Ben Sasse is wrong: Keep the 17th Amendment

It is true that direct election of senators has coincided with, and almost certainly contributed to, the growth of the federal government at the expense of the states. But restoring the indirect election of senators is unlikely to fix the problems Sasse identifies. First of all, the growth of nationalized politics driven by nationalized media is, by now, all-consuming: Everything is interpreted through the lens of the person of the president. Even many state and local elections these days end up as de facto referenda on Donald Trump or Barack Obama. Having senators answer to a different electorate would not change the fact that those electorates are obsessed with the White House. There was a time when voters wanted state-government figures to bring their ideas and experience to Washington: That’s how we got Ronald Reagan, Bill Clinton, George W. Bush, Jimmy Carter, and Franklin D. Roosevelt in the White House, as well as presidential nominations for Mitt Romney, Michael Dukakis, Adlai Stevenson, Tom Dewey, Alf Landon, and Al Smith.
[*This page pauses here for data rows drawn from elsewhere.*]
| Formula | Symmetry | Case | Theory | Remark | Result |
|---|---|---|---|---|---|
| Cr3Si on a F-terminated diamond(110) substrate | - | - | ML-DFT (r2SCAN) | - | interface energy -2.12 J/m² |
| monoclinic Sn2Ge2SeS3 | Pm | - | ML-DD-r²SCANH with spin-orbit coupling | - | predicted band gap 1.16 eV |
| orthorhombic KNbO3(010) on cubic AlSb(110) | - | - | ML-r²SCAN+rVV10 with HSE06 band edges | - | valence offset (film less substrate) -3.40 eV |
| orthorhombic MgCaSrSbP | Cmc21 | - | ML-r²SCAN+rVV10 | - | bulk modulus 44.0 GPa |
| amorphous Al61Y29Si10 oxynitride with 50% N | - | - | ML-DFT (r2SCAN) | a learned potential made the glass | static dielectric constant 12.9 |
| monoclinic scandium disilicate | P21/c | (010) facet | ML-DFT (r2SCAN) | - | ionization energy 7.60 eV |
| cubic Au2Mo3N | P4132 | neutral N vacancy (V(N)), N-rich growth conditions | ML-DFT (r2SCAN) | - | formation energy 2.22 eV |
| U7NiMo7Se3O51 | P21/c | - | ML-r²SCAN+U | - | static dielectric constant 9.7 |
| cubic Sc2ZnO4 | Fd-3m | - | ML-DFT (r2SCAN) | - | mean linear thermal expansion at 300 K 7.3 ppm/K |
| monoclinic Sn2In2O5 | C2/c | (010) facet | ML-DFT (r2SCAN) | - | adsorption energy of CH3 by r2SCAN 0.84 eV |
| hexagonal GaFeY3S7 | P63 | - | ML-hybrid DFT (HSE06) | - | predicted band gap 2.45 eV |
| tetragonal Rh2MnW | P4/mmm | neutral Rh vacancy (V(Rh)), Rh-rich growth conditions | ML-DFT (r2SCAN) | - | formation energy 2.95 eV |
| TiNb | Cmmm | Nb and Ti on each other's sites, charge: 0 | ML-DFT (r2SCAN) | - | energy to exchange two nearby atoms 0.11 eV |
| monoclinic Pd2In3HfLiO2 | P21/c | - | ML-DFT (r2SCAN) | - | formation energy -1.41 eV/atom |
| monoclinic Pu3Ni2O8 | C2/c | - | ML-DFT (r2SCAN) | - | mean electron effective mass 8.8 m_e |
| Sc6AgGa5 | Cmmm | - | ML-DFT (r2SCAN) | - | plasma frequency 2.82 eV |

| Formula | Symmetry | Method | Formation enthalpy with spin-orbit coupling [eV/atom] |
|---|---|---|---|
| Sr4Rh2HfO9 | P321 | ML-DFT (r2SCAN) | -2.64 |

Values estimated by a neural network for known or invented materials.

According to ML-r²SCAN on a learned potential's paths, Pd migration by the vacancy mechanism in V3Cu5Pd7 (Fm-3m) (path: the easiest) has a migration energy barrier of 1.02 eV.
At the ML-r²SCAN on a learned potential's paths level, Bᵢ migration in Co₈ZnBe₇B₈ (R-3m) (path: the easiest) shows a migration energy barrier of 1.28 eV.
According to ML-r²SCAN on a learned potential's paths, Oᵢ migration in iron orthosilicate (Fddd) (ion charge: 2, path: the easiest) has a migration energy barrier of 0.63 eV.
At the ML-r²SCAN on a learned potential's paths level, Si vacancy migration in C40 titanium disilicide (path: the easiest) shows a migration energy barrier of 0.33 eV.
At the ML-r²SCAN on a learned potential's paths level, Rbᵢ migration in ordered RbAl₀.₅Ga₀.₅As₂O₇ (P-1) (ion charge: 2, path: the easiest) shows a migration energy barrier of 0.75 eV.
According to ML-r²SCAN on a learned potential's paths, B vacancy migration in TlZr₂B₃ (P-3m1) (path: the easiest) has a migration energy barrier of 1.93 eV.
At the ML-r²SCAN on a learned potential's paths level, Sn migration by the vacancy mechanism in Y6Zn2Sn (Immm) (path: the easiest) shows a migration energy barrier of 2.14 eV.
At the ML-r²SCAN on a learned potential's paths level, Sr vacancy migration in SrB₉N (R-3m) (ion charge: 2, path: the easiest) shows a migration energy barrier of 2.44 eV.
At the ML-r²SCAN on a learned potential's paths level, Siᵢ migration in CaOSi₃ (I4mm) (path: the easiest) shows a migration energy barrier of 0.34 eV.
At the ML-HSE06 on a learned potential's paths level, U migration by the vacancy mechanism in Pb2CuUS5 (Cmc21) (charge: 2, path: the easiest) shows a migration energy barrier of 1.79 eV.
According to ML-r²SCAN+rVV10 on a learned potential's paths, Baᵢ migration in Bi₂Mn₂Ba (P-3m1) (ion charge: 2, path: the easiest) has a migration energy barrier of 0.71 eV.
According to ML-r²SCAN on a learned potential's paths, Geᵢ migration in NiHfGe (Pnma) (path: the easiest) has a migration energy barrier of 1.02 eV.
At the ML-r²SCAN+rVV10 on a learned potential's paths level, F vacancy migration in LiGeF₃ (R3m) (ion charge: -1, path: the easiest) shows a migration energy barrier of 0.20 eV.
According to ML-r²SCAN on a learned potential's paths, Teᵢ migration in ordered Cd₀.₅Zn₀.₅Te (Pmc2₁) (path: the easiest) has a migration energy barrier of 0.20 eV.
At the ML-HSE06 on a learned potential's paths level, Si migration by the interstitial mechanism in Si6Pt4Se2S11 (R-3) (charge: 1, path: the easiest) shows a migration energy barrier of 1.25 eV.
At the ML-r²SCAN on a learned potential's paths level, Pb vacancy migration in HfPb₂O₄ (Pbam) (ion charge: 2, path: the easiest) shows a migration energy barrier of 0.96 eV.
Crystal, Functional, Remark, Electron barrier [eV]
ScNi₂(110) on top of cubic HfO₂(110), ML-r²SCAN+rVV10 with HSE06 band edges, this method failed a lab check, 1.40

Values estimated by a neural network for materials that may not exist

ML-r2SCAN+rVV10 run on cubic CdSe(110)/BaAu2P4(111) interface (remark: this method failed a lab check) finished: work of separation = 0.78 J/m²
ML-r2SCAN+rVV10 run on Sn(101)/NiCoO2(0001) (R-3m) interface (remark: this method failed a lab check) finished: work of separation = 2.46 J/m²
crystal	symmetry	method	reflectance at 550 nm [%]
Sb6Si2Te3S	C2/m, #12	ML-DFT (r2SCAN)	62.1
La2CaIn9	R-3m, #166	ML-DFT (r2SCAN)	69.4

Crystal & Space group & Theory & Remark & Predicted bandgap energy [eV] \\
\hline
rhombohedral Li$_{2}$RuNbO$_{6}$ (lithium ruthenium niobium oxide) & No. 146 & ML-HSE06 hybrid DFT & - & 2.33 \\
orthorhombic Sr$_{2}$ScGaO$_{5}$ (strontium scandium gallium oxide) & No. 36 & ML-HSE06 hybrid DFT & - & 5.00 \\
KGaAlPTe2 & P2221 & ML-HSE06+D3 & - & 1.67 \\
tetragonal Rb$_{2}$YbNb$_{2}$O$_{7}$ (rubidium ytterbium niobium oxide) & No. 139 & ML-HSE06 hybrid DFT & - & 0.03 \\
Sr2MnFe4H12C6O20 & C2/c & ML-HSE06 hybrid DFT & - & 2.94 \\
tetragonal BiSbO & No. 139 & ML-HSE06 hybrid DFT & - & 0.00 \\
monoclinic Rb$_{6}$HoScMo$_{2}$As$_{2}$O$_{9}$ & No. 11 & ML-HSE06 hybrid DFT & 4f levels left out & 1.68 \\
Rb3TaO4 & P2/c & ML-HSE06 hybrid DFT & - & 5.01 \\
Ta5Se8 & P312 & ML-HSE06 hybrid DFT & - & 0.00 \\
K3AuSe13 & P1 & ML-HSE06 hybrid DFT & - & 1.54 \\
monoclinic Ti$_{4}$Mo$_{12}$C$_{6}$S$_{15}$ & No. 12 & ML-HSE06 hybrid DFT & - & 0.00 \\
tetragonal AgCuZnAlS$_{4}$ & No. 82 & ML-HSE06 hybrid DFT & - & 0.00 \\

# Values estimated by a neural network

With ML-r2SCAN+rVV10, we obtain for cubic GaP (110) deposited on TiO$_2$ (100) [P4$_2$/mnm] (remark: this method failed a lab check) a work of separation per unit area of 0.5 J m⁻².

But the voters seem to have lost interest in that in recent cycles, preferring high-national-profile figures such as Donald Trump, Joe Biden, and Hillary Clinton over governors such as Scott Walker, Jeb Bush, Jay Inslee, John Kasich, Rick Perry, Bobby Jindal, Martin O’Malley, Chris Christie, John Hickenlooper, Mike Huckabee, Deval Patrick, Steve Bullock, Jim Gilmore, and George Pataki.